No polls with MPs in office
Chiefs of Workers Party and Jatiya Samajtantrik Dal, two components of
the Awami League-led ruling alliance, yesterday proposed in parliament scrapping the constitutional provision that allows MPs to remain in office during parliamentary polls.
The latest amendment to the constitution last year introduced the provision for parliamentary polls within 90 days preceding dissolution of the House.
This means members of the present parliament will remain in office
when the next parliamentary election will be held with the AL-led alliance still in power.
Terming the provision discriminatory, Workers Party chief Rashed Khan Menon said credibility of the election will be questioned if it continues to be in force.
“We have been talking about a level playing field for holding fair polls.

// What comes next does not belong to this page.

The (001) surface of rock-salt PbTe (Fm-3m) (9.6 Å film) was studied in HSE06@PBE, where its calculated smallest direct gap equals 1.120 eV. Experimentally, bulk PbTe (rocksalt, Fm-3m) has a smallest direct gap of 0.32 eV (300 K).
The (10-10) surface of wurtzite AlN (P63mc) (8.1 Å film) was studied in HSE06@PBE, where its calculated smallest direct gap equals 3.905 eV. Experiment gives bulk AlN (wurtzite, P63mc) a band gap of 6.23 eV (direct).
Calculated properties

r2SCAN run on interstitial O at the (211) twin boundary in θ-CuAl2, 1.36 solute atoms per nm² (remark: may include another fault beside the boundary) finished: minimum O-Al internuclear distance = 1.85 Å, grain boundary expansion relative to the clean boundary, measured along the boundary normal = 0.04 Å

If this provision remains, how a level playing field will be ensured for sitting MPs and those aspiring to be MPs,” Menon asked while speaking on the proposed budget.
He said there is no such provision in any country, including India, Pakistan, Canada, and New Zealand.

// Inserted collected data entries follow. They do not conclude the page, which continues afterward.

[r²SCAN] Ga4AsP3 (space group P-43m), (110) surface: surface energy σ = 0.86 J m⁻²
[HSE] InTe (indium monotelluride) (space group Cmcm): calculated band gap = 0.00 eV [measured: InTe (tetragonal TlSe-type, I4/mcm): band gap = 0.4 eV (77 K, scanning tunnelling spectroscopy)]
[r²SCAN] Ba2ZnSF4 (space group Amm2): bulk elastic modulus = 62 GPa
[r2SCAN+rVV10] Tl2MoO4 (space group C2): volume = 18.6 Å^3/atom [measured: Tl2MoO4 (P-3m1): volume = 19.68 Å³/atom (350 K, diffraction)]
[r²SCAN] Hf2CoBi (space group P4/nmm): bulk elastic modulus = 46 GPa
[r2SCAN+rVV10] Rb2HgSe2 (space group C2/m): volume = 39.6 Å^3/atom
[r²SCAN] Li12PtMo5O24 (space group P1), (01-1) surface: surface energy σ = 0.46 J m⁻²
[r2SCAN+rVV10] HoGeTe3 (space group R-3), (0001) surface plane, against: TiO2 (remark: 4f levels left out): depth of the valence band maximum below the vacuum level in semilocal DFT = 5.80 eV, electron affinity (semilocal DFT) = 4.84 eV
[r2SCAN+U] Al3MoO6 (space group R32), (01-12) surface plane: surface energy σ = 2.18 J m⁻²
[r2SCAN+D4] LiAl2SbTe2 (space group I-4m2): theoretical density = 4.12 g/cm3, decomposition energy (negative if stable) = 18 meV per atom
[r²SCAN] Mo13C10 (space group Imm2), treated as non-magnetic: E_f = -0.03 eV per atom
[r²SCAN] WAlB (space group I41/amd): volume = 11.5 Å^3/atom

“So, this provision must be changed to ensure credibility of the next parliamentary polls,” Menon said.
He also urged the government to determine the structure of an interim government that will remain in office during the next parliamentary polls.
Participating in the budget discussion, JSD chief Hasanul Haq Inu supported Menon's proposals.
Both Menon and Inu urged the main opposition BNP to return to parliament and place proposals outlining the structure of an interim government for holding polls.
Meanwhile, Prime Minister Sheikh Hasina on June 11 asked AL
lawmakers to make preparations for the next parliamentary election keeping in mind that the election process would begin three months before dissolution of the House.
Menon, Inu and Jatiya Party lawmaker TIM Fazle Rabbi Chowdhury criticised the government for what they said was its failure to take punitive action again those involved in share market scam, to improve power situation and law and order.
Fazle Rabbi said people are now concerned over deterioration of the law and order. "Secret killings, forced disappearances, muggings, price hike of essentials and load shedding have tainted the image of the government," he added.